Just so everyone is aware, this sort of post comes under the category of "continuing the argument".
 

G.I.Joe

International Coach
There are 146 batsmen with 2000+ runs and a 40+ average.
There are 117 bowlers with 100+ wickets and a <32 average.

You are underestimating how difficult it is to have a career as a Test bowler.

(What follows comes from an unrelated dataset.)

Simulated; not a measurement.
{"formula": "ZnGeN2", "space_group": "Pna2_1", "property": "the gap and the moments in a hybrid functional", "method": {"name": "a hybrid functional, starting from the crystal as relaxed in r²SCAN", "program": "dft", "settings": {"hybrid": "r2SCANh"}, "run_in": "r²SCANh", "as_run": ["The DFT code calculated the crystal as relaxed in r²SCAN, with no atom moved, in r²SCANh, which has 10% exact exchange at every range, with the rest of exchange and correlation from r²SCAN."], "in_general": "Bands and any moments are made self-consistent in the hybrid from the ground state's magnetic order, with atoms held and without spin–orbit coupling. The less a crystal screens, the more exact exchange it needs. In our tests against 125 nonmagnetic solids' measured gaps, HSE06 was mostly nearer where PBE0 gave under 5 eV, which averaged 0.5 too wide. PBE0 was nearer above. Beyond 6.5 eV both fell short. The DFT code gives the levels and the moments, and our own scripts find the band edges among them."}, "notes": ["The DFT code calculated the crystal as relaxed in r²SCAN, with no atom moved, in r²SCANh, which has 10% exact exchange at every range, with the rest of exchange and correlation from r²SCAN."], "structure": {"cell": {"a": 5.447, "b": 6.425, "c": 5.188}, "sites": [["Zn", "4a", 0.0837, 0.1246, 0], ["Ge", "4a", 0.0767, 0.6254, 0.0008], ["N", "4a", 0.0661, 0.61, 0.3595], ["N", "4a", 0.0979, 0.1403, 0.3929]], "relaxed_in": "r²SCAN", "starting_structure": "a measured one from the Crystallography Open Database"}, "values": {"band_gap_by_r²SCANh_in_eV": 3.06}, "notes_on_the_results": {"notes": ["Band gap (r²SCANh): 3.06 eV, direct, at Γ. r²SCAN's own gap is 2.30 eV, and direct."]}, "run_times": {"this_calculation": ["r²SCANh single point with band energies (16 atoms, 54 k-points, bands at 3 k-points): 26 s on 16 vCPUs (AMD EPYC)."]}}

Interestingly, there are 147 bowlers with 100+ wickets and a <35 average. I guess we found the equivalent level!
While I agree with the assertion that 30 is a good bowling average, you need to alter your search criteria there. You're treating 2000 runs and 100 wickets as equivalent. You're basically stipulating that a wicket is worth 20 runs. It is plainly obvious that only the elite bowlers manage that. You'll need to either bump up the career run requirement or lower the wickets requirement.
 

Dan

Hall of Fame Member
3000 runs at 45+ -- 68 players
100 wickets at <28 -- 66 players

Seems like this could be a rough equivalence.

A wicket being worth 30 runs seems relatively fair; 45 and 28 seem like decent averages to use as cut-offs for pushing ATG status. Obviously there will be exceptions.


FTR 3000 runs at 42+ and 100 wickets at sub-30 gives exactly 100 players each.
 

Red

The normal awards that everyone else has
3000 runs at 45+ -- 68 players
100 wickets at <28 -- 66 players

Seems like this could be a rough equivalence.

A wicket being worth 30 runs seems relatively fair; 45 and 28 seem like decent averages to use as cut-offs for pushing ATG status. Obviously there will be exceptions.


FTR 3000 runs at 42+ and 100 wickets at sub-30 gives exactly 100 players each.
Is there an easy way you can list them in this thread?
 

G.I.Joe

International Coach
I also think there should necessarily be more batsmen than bowlers given a set of equivalent criteria because most teams play 5.5-6 pure batsmen and 4-4.5 pure bowlers in a XI. Batsmen will and should always outnumber the bowlers by a factor of around 1.2 because there have been more of them in history than bowlers.